I only need a single snapshot, not a constantly-updated archive.
The website I want to archive right now is https://bugs-legacy.mojang.com/, so while I'd ideally like the tool to be more broadly applicable, I'll resolve the market based on whether the tool can archive that particular website to my satisfaction.
Will give you 20k mana if you point me to a suitable tool. Resolves NO if no one does before close.
People are also trading
Try HTTrack perhaps: https://www.httrack.com/
Instructions here for archiving a site that requires login: https://superuser.com/questions/157331/mirroring-a-web-site-behind-a-login-form#1274008
@IsaacKing No, that's after you download it, they are explaining one way to view the downloaded site. But the download itself is automated -- you specify a page to start from and some settings about how deep to follow links recursively and it proceeds automatically from that point.

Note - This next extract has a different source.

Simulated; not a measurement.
{"formula": "LaMnZn11", "space_group": "C2/m", "property": "electric field gradients and quadrupole couplings", "method": {"name": "r²SCAN", "program": "dft", "known_error": "In our tests on 74 crystals, none a known magnet or with a U, 83 quadrupole couplings lay typically 10% from the measured ones, but small ones can be far off, and in four salts with nearly degenerate d orbitals Fe's Mössbauer splittings were mostly 1.6 to 3 times too large."}, "notes": ["The gradients are for atoms at rest. Vzz is the tensor's principal value of largest size. A coupling is the size of eQVzz/h, for the isotope's tabulated quadrupole moment Q (Stone, IAEA, INDC(NDS)-0833, 2021). A site's number counts its element's sites in the structure's order.", "At La, Zn1, Zn2, Zn3 and Zn4, a coarser mesh of k-points may change the gradient by up to a quarter, or by 0.04 × 10²¹ V/m² where it is small.", "The remaining notes are on the crystal's structure and ground state.", "r²SCAN can give a metal moments that are too large, or that the real one lacks, and can choose the wrong order."], "caution": "Some of these results are doubtful; see the notes after them.", "structure": {"cell": {"a": 5.126, "b": 12.7, "c": 6.845, "beta": 112.08}, "sites": [["La", "2a", 0, 0, 0], ["Mn", "2d", 0, 0.5, 0.5], ["Zn", "2c", 0, 0, 0.5], ["Zn", "4e", 0.25, 0.25, 0], ["Zn", "8j", 0.1137, 0.3854, 0.2273], ["Zn", "8j", 0.1929, 0.1772, 0.3578]], "relaxed_in": "r²SCAN", "starting_structure": "a calculated one from the Alexandria database"}, "values": {"sites": {"La": {"Vzz_1e21_V_per_m2": 6.98, "asymmetry": 0.77, "isotope": "139La", "quadrupole_coupling_size_MHz": 34.8, "highest_NQR_line_MHz": 6.98}, "Mn": {"Vzz_1e21_V_per_m2": -1.68, "asymmetry": 0.16, "Vzz_axis": "towards a neighbouring Zn", "isotope": "55Mn", "quadrupole_coupling_size_MHz": 13.4, "highest_NQR_line_MHz": 4.0}, "Zn1": {"Vzz_1e21_V_per_m2": -3.79, "asymmetry": 0.77, "isotope": "67Zn", "quadrupole_coupling_size_MHz": 11.2, "highest_NQR_line_MHz": 3.07}, "Zn2": {"Vzz_1e21_V_per_m2": 1.64, "asymmetry": 0.48, "isotope": "67Zn", "quadrupole_coupling_size_MHz": 4.83, "highest_NQR_line_MHz": 1.39}, "Zn3": {"Vzz_1e21_V_per_m2": -2.21, "asymmetry": 0.72, "isotope": "67Zn", "quadrupole_coupling_size_MHz": 6.52, "highest_NQR_line_MHz": 1.81}, "Zn4": {"Vzz_1e21_V_per_m2": 3.44, "asymmetry": 0.72, "isotope": "67Zn", "quadrupole_coupling_size_MHz": 10.1, "highest_NQR_line_MHz": 2.81}}}, "ground_state": {"method": "r²SCAN", "program": "dft", "energy_above_hull_meV_per_atom": 45, "magnetic_order": "antiferromagnetic"}, "notes_on_the_results": {"notes": ["At Mn, a coarser mesh of k-points changes the gradient by 6%.", "By Löwdin's projections, Mn's d orbitals hold 5.76 electrons, and dxy + dx²−y² − (dxz + dyz)/2 − dz² is −0.09, with z along the axis of Vzz. These counts move charge from anions to cations, so they compare only between sites with like neighbours, and to about 0.03 electron. A positive imbalance makes Vzz more positive, but uneven p orbitals, which aren't counted, often outweigh it.", "The gradients are those of the magnetic state, whose order, uneven filling of the orbitals or slight distortion can give a site a gradient or an asymmetry that the structure's symmetry forbids. Where it makes a site's atoms differ, the largest is given. Vzz runs from +1.49 to +1.64 at Zn2. An NQR line leaves out the hyperfine field of that order, which would split it.", "The remaining notes are on the crystal's structure and ground state.", "A non-collinear magnetic order, of which none was calculated, is likely to be lower."]}, "run_times": {"this_property": ["r²SCAN single point with electric field gradients, 2 runs (26 atoms, spin-polarised): 2.9 min (144 k-points) and 4.0 min (280 k-points) on 16 vCPUs (AMD EPYC).", "r²SCAN single point (26 atoms, 270 k-points, spin-polarised): 6.3 min on 16 vCPUs (AMD EPYC).", "Together these used 3.5 vCPU-hours."]}}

@A Seems broken, the resulting files display raw HTML or a blank page that says "click here". Did it work for you?
@AlexanderTheGreater Hmm, seems complicated. I'll count it if you can lay out a simple series of terminal commands that get me the end result I want.

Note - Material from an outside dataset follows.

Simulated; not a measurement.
{"formula": "C18H17F3N2", "space_group": "P-1", "property": "band gap", "method": {"name": "HSE06, without phonons or spin–orbit coupling, but for the values that name the coupling", "program": "dft", "known_error": ""}, "notes": ["HSE06's band edges were sought on its k-mesh, at points where the ground state's bands lie at or near their edges, and where its own levels pointed to a narrower gap. So a place that symmetry doesn't fix is usually taken from those bands, and is only rough.", "Coordinates of k are in the reciprocal axes of the conventional cell."], "values": {"band_gap_eV": 3.71, "gap_type": "indirect", "valence_top_at": "zone-boundary point k = (0.5, 0, 0)", "conduction_bottom_at": "near k = (0.34, 0.33, 0.22)", "least_direct_gap_eV": 3.74, "least_direct_gap_at": "zone-boundary point k = (0.5, 0.5, 0)", "band_gap_with_spin_orbit_eV": 3.71}, "structure": {"cell": {"a": 8.657, "b": 9.314, "c": 11.24, "alpha": 84.14, "beta": 68.68, "gamma": 64.87}, "sites": [["C", "2i", 0.0245, 0.2796, 0.4175], ["C", "2i", 0.0592, 0.4587, 0.2492], ["C", "2i", 0.0313, 0.6314, 0.6782], ["C", "2i", 0.0393, 0.1625, 0.9238], ["C", "2i", 0.0445, 0.0721, 0.7178], ["C", "2i", 0.1139, 0.142, 0.0183], ["C", "2i", 0.1291, 0.0554, 0.8174], ["C", "2i", 0.1691, 0.282, 0.4429], ["C", "2i", 0.2036, 0.4616, 0.2747], ["C", "2i", 0.2574, 0.3746, 0.3717], ["C", "2i", 0.2327, 0.1863, 0.5461], ["C", "2i", 0.2788, 0.014, 0.0074], ["C", "2i", 0.296, 0.9285, 0.8061], ["C", "2i", 0.3584, 0.9061, 0.4037], ["C", "2i", 0.3706, 0.9071, 0.9005], ["C", "2i", 0.3679, 0.4287, 0.8575], ["C", "2i", 0.4331, 0.7567, 0.3351], ["C", "2i", 0.441, 0.2775, 0.7839], ["H", "2i", -0.0185, 0.475, 0.8273], ["H", "2i", -0.0007, 0.9779, 0.7225], ["H", "2i", 0.0441, 0.7934, 0.5289], ["H", "2i", 0.0753, 0.814, 0.2651], ["H", "2i", 0.043, 0.2265, 0.1004], ["H", "2i", 0.0913, 0.7392, 0.0659], ["H", "2i", 0.1447, 0.6342, 0.6964], ["H", "2i", 0.1846, 0.2637, 0.6307], ["H", "2i", 0.2767, 0.5295, 0.2172], ["H", "2i", 0.3363, -0.0024, 0.0816], ["H", "2i", 0.3697, 0.3774, 0.3917], ["H", "2i", 0.3663, 0.8444, 0.7235], ["H", "2i", 0.3824, 0.134, 0.5123], ["H", "2i", 0.3842, 0.669, 0.3843], ["H", "2i", 0.4032, 0.9971, 0.3563], ["H", "2i", 0.39, 0.1923, 0.8351], ["H", "2i", 0.4994, 0.8069, 0.891], ["N", "2i", 0.1703, 0.0613, 0.5878], ["N", "2i", 0.2398, 0.9269, 0.5198], ["F", "2i", 0.1847, 0.4861, 0.9199], ["F", "2i", 0.3998, 0.5453, 0.785], ["F", "2i", 0.4389, 0.4143, 0.9502]], "relaxed_in": "r²SCAN+rVV10", "starting_structure": "a measured one from the Crystallography Open Database"}, "ground_state": {"method": "r²SCAN+rVV10", "program": "dft", "energy_above_hull_meV_per_atom": 277, "band_gap_eV": 2.93, "magnetic_order": "none"}, "notes_on_the_results": {"notes": ["Spin–orbit coupling doesn't change the gap in r²SCAN on this structure, and so is taken not to change HSE06's.", "The remaining notes are on the crystal's structure and ground state.", "Its volume ends 9% smaller than in the measured structure from which it began. The calculation leaves out thermal and zero-point expansion."]}, "run_times": {"this_property": ["HSE06 single point with band energies (80 atoms, 12 k-points, bands at 7 k-points): 79 s on 32 vCPUs (Intel Xeon).", "r²SCAN single point, 2 runs (80 atoms): 7 s (18 k-points) and 21 s (60 k-points) on 16 vCPUs (AMD EPYC).", "r²SCAN single point with band energies, 3 runs (80 atoms, 18 k-points): from 17 s (bands at 15 k-points) to 59 s (bands at 69 k-points) on 16 vCPUs, summing to 1.7 min.", "r²SCAN+SOC single point with band energies (80 atoms, 18 k-points, with a search for the band edges over many further k-points): 31 s on 16 vCPUs (AMD EPYC).", "Together these used 85 vCPU-minutes.", "Of these, the runs added for a study of the band edges with spin–orbit coupling (methods run: r²SCAN, r²SCAN+SOC) used 43 vCPU-minutes.", "A calculation may also rest on runs that weren't added for it."]}}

@GarrettBaker eg single-file https://www.wikipedia.org --crawl-links=true --crawl-inner-links-only=true --crawl-max-depth=1 --crawl-rewrite-rule="^(.*)\\?.*$ $1"
@IsaacKing My understanding is that it acts through your already downloaded chrome or chromium, and that it should work if you get automatically logged into the relevant websites through the cookies saved there
@GarrettBaker Same linking issue as Pappet; all internal links are becoming external links in the archive.
It also seems to not be loading Javascript properly, all javascript functionality breaks in the archived files.